_Task requirements:_
Please answer these from the bug thread below on the race condition between restartpoint and recovery:
(a) Which process is pid 141 on the server described?
(b) Which two functions does the writer think are racing?
(c) What does the checkpointer do once the recovery process unlinks the file as the checkpointer tries to recycle the wal segment?
(Beginning of Exercise passage)
"could not open file "pg_wal/…": No such file or directory" potential crashing bug due to race condition between restartpoint and recovery

Started by Thomas Crayfordover 7 years ago6 messagesbugs

tcrayford@salesforce.com

over 7 years ago

Hi there,

We've found (what seems like) a race condition in a replica server which is
receiving WAL from the archive. We are not 100% sure if it happens on
streaming replicas as well.
Specifically, we occasionally see an error like this:

May 20 09:56:14 redacted[141]: [191806-1] sql_error_code = 58P01 ERROR:
could not open file "pg_wal/00000002000072B50000003A": No such file or
directory

Upon looking at logs around this, we can see that the recovery process had
just restored that file:

May 20 09:56:14 redacted[9]: [2468859-1] sql_error_code = 00000 LOG:
restored log file "00000002000072B50000003A" from archive
May 20 09:56:14 ip-10-0-92-26 redacted[141]: [191806-1] sql_error_code =
58P01 ERROR: could not open file "pg_wal/00000002000072B50000003A": No such
file or directory

(on this particular server, pid 9 is the recovery process, and pid 141 is
the checkpointer)

We've seen this across a range of server versions, including (in the last
30 days):

9.5.12
9.5.14
9.6.10
9.6.6
9.6.7
9.6.8
9.6.9
10.2
10.3
10.4
10.5

Upon digging into the code, we found (we think) the reason behind this
race. The recovery process can call unlink() on the file, whilst the
restartpoint attempts to recycle the segment. To quote from the docs:

In archive recovery or standby mode, the server periodically performs
*restartpoints*, which are similar to checkpoints in normal operation: the
server forces all its state to disk, updates the pg_control file to
indicate that the already-processed WAL data need not be scanned again, and
then recycles any old log segment files in the pg_wal directory.

Looking at the code, I think that the two racing functions are
RestoreArchivedFile, and CreateRestartPoint.

The former calls unlink on the wal segment, CreateRestartPoint does attempt
to do recycling on segments.

From our perspective this seems like a race condition - the recovery
process unlinks the file as the checkpointer tries to recycle the wal
segment. At this point the checkpointer panics and shuts down, causing a
hit to availability.
(End of Exercise passage)
(Beginning of Data section)
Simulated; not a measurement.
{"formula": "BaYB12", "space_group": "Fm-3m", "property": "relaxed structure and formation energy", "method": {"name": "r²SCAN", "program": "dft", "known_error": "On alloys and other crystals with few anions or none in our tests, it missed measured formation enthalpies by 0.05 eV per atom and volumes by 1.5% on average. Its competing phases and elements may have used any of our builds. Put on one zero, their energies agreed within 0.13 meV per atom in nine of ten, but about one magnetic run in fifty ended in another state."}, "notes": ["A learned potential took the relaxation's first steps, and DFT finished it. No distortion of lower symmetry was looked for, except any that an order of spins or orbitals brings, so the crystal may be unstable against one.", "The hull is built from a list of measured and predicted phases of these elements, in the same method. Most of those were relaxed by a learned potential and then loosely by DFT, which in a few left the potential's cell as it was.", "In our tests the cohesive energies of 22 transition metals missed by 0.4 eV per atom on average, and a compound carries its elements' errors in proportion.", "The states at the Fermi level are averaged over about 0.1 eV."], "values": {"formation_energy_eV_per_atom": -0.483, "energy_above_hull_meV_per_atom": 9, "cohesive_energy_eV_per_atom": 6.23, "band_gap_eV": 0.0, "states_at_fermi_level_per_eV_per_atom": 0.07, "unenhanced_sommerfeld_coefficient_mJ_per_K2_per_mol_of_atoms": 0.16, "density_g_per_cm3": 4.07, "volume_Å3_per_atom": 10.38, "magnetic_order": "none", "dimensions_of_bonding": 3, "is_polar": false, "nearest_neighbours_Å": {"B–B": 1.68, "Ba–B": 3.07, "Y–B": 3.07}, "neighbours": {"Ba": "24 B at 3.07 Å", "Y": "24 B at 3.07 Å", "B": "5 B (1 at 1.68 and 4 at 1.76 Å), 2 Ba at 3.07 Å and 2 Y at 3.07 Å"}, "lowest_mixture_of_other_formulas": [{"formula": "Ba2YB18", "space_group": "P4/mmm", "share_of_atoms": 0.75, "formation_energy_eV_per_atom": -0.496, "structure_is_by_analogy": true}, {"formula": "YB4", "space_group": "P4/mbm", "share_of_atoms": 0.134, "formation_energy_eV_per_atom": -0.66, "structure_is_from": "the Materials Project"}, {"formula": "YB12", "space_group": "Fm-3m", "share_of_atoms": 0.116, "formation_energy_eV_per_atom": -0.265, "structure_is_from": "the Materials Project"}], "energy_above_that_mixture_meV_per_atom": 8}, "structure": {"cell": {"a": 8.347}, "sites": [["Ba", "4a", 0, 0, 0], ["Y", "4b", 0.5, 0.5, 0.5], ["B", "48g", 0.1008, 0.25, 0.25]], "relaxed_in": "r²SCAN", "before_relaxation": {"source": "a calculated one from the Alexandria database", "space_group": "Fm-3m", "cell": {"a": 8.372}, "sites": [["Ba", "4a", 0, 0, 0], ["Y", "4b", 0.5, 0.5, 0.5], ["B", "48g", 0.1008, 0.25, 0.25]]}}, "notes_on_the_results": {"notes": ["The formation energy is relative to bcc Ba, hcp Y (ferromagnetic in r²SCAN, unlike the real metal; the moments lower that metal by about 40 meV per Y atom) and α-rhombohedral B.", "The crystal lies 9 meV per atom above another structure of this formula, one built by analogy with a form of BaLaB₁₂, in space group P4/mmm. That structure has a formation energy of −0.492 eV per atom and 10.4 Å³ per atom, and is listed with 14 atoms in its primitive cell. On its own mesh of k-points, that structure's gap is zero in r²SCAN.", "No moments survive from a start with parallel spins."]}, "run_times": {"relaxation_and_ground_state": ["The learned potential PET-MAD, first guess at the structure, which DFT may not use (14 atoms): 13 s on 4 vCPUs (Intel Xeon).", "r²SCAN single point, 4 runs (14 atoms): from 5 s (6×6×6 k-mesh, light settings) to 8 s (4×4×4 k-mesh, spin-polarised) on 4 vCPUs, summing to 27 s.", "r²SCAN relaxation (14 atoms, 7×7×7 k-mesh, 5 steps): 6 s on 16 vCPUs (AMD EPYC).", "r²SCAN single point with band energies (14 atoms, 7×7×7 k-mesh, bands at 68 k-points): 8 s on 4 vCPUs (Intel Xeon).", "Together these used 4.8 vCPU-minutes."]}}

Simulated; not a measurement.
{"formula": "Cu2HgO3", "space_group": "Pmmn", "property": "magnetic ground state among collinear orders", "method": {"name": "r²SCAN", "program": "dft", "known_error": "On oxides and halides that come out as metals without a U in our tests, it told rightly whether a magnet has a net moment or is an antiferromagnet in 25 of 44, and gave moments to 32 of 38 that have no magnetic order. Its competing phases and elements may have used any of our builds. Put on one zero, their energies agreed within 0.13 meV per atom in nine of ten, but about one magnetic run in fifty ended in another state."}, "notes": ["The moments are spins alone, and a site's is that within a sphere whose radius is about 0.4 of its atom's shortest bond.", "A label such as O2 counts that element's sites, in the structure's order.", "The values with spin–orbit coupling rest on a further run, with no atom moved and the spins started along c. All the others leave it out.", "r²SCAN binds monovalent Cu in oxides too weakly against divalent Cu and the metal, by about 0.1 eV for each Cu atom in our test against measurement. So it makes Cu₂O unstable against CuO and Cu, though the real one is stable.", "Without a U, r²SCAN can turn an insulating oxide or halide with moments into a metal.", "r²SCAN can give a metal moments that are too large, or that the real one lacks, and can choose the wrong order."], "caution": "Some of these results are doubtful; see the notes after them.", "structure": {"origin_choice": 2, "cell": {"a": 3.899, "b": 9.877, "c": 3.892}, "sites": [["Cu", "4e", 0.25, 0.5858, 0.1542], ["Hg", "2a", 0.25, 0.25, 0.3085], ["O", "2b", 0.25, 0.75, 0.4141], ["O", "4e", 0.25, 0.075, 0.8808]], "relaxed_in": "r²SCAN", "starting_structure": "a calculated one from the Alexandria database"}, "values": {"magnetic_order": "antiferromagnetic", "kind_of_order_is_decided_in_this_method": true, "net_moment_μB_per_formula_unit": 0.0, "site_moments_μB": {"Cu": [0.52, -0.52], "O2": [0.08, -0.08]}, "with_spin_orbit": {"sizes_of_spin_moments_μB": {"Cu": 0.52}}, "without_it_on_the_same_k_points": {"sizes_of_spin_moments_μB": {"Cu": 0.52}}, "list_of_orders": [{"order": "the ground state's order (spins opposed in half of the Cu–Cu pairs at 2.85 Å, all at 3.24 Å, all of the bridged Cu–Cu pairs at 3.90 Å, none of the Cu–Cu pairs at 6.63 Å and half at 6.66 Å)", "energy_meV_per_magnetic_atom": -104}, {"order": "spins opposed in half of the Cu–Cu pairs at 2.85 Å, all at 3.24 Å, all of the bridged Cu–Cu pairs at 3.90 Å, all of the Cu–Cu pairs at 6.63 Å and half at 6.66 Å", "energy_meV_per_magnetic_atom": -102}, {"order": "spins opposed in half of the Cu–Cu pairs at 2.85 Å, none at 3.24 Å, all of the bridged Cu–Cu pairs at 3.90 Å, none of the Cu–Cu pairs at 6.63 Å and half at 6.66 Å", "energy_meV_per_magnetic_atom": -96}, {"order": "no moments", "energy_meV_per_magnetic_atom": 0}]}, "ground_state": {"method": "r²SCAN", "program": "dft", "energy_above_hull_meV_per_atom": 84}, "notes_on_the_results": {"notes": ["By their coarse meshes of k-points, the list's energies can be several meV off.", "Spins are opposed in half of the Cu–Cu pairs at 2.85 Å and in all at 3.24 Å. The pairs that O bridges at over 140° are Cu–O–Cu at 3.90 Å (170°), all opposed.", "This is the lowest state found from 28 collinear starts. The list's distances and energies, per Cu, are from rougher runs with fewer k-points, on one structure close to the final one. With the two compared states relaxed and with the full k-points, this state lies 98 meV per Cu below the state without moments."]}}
(End of Data section)
(Beginning of Data section)
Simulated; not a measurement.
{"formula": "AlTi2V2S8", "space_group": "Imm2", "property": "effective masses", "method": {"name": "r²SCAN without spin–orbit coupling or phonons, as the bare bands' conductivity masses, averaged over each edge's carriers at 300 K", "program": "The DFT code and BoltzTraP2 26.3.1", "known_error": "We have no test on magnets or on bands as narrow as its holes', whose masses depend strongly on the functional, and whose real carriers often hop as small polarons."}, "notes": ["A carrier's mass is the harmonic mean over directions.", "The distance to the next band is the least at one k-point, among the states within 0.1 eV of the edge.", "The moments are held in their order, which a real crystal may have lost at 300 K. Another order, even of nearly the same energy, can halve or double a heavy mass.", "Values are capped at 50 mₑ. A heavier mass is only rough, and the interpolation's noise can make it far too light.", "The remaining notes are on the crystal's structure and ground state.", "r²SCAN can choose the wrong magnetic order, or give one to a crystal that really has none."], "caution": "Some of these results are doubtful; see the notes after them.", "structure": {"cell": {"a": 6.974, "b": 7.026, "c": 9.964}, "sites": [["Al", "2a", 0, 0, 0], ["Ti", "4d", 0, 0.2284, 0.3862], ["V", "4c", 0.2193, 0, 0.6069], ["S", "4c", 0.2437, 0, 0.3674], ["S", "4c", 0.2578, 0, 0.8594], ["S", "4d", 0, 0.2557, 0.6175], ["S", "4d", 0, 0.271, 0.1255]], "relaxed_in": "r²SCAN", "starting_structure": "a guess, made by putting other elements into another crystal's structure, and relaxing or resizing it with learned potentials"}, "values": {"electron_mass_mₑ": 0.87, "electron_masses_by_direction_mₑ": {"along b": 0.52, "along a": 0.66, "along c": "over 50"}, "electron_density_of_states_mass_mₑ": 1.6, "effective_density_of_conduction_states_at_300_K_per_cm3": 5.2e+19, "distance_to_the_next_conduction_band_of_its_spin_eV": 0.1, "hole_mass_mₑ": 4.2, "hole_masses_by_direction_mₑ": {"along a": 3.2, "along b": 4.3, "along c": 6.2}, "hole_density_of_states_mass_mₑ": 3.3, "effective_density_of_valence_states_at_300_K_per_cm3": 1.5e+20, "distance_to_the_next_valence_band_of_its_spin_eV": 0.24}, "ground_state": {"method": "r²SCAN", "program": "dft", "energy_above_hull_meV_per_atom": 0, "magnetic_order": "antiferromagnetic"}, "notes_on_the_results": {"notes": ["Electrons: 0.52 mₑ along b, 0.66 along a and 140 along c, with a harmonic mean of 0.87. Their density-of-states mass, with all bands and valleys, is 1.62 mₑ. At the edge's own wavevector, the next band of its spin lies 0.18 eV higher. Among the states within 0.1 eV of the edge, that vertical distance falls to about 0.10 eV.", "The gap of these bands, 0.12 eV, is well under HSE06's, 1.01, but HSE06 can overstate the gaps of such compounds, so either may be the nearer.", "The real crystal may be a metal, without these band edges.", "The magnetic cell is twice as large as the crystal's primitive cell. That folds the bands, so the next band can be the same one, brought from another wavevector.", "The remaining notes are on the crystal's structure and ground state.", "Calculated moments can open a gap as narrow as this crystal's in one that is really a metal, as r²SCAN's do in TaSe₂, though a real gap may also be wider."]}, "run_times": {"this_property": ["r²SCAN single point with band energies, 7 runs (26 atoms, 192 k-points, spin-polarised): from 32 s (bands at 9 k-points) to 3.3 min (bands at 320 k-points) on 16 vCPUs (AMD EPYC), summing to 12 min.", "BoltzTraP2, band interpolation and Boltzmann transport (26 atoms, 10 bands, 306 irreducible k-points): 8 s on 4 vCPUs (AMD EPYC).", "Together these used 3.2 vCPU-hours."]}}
(End of Data section)
_Task solution:_
(a) The checkpointer.
(b) RestoreArchivedFile and CreateRestartPoint.
(c) It panics and shuts down, causing a hit to availability.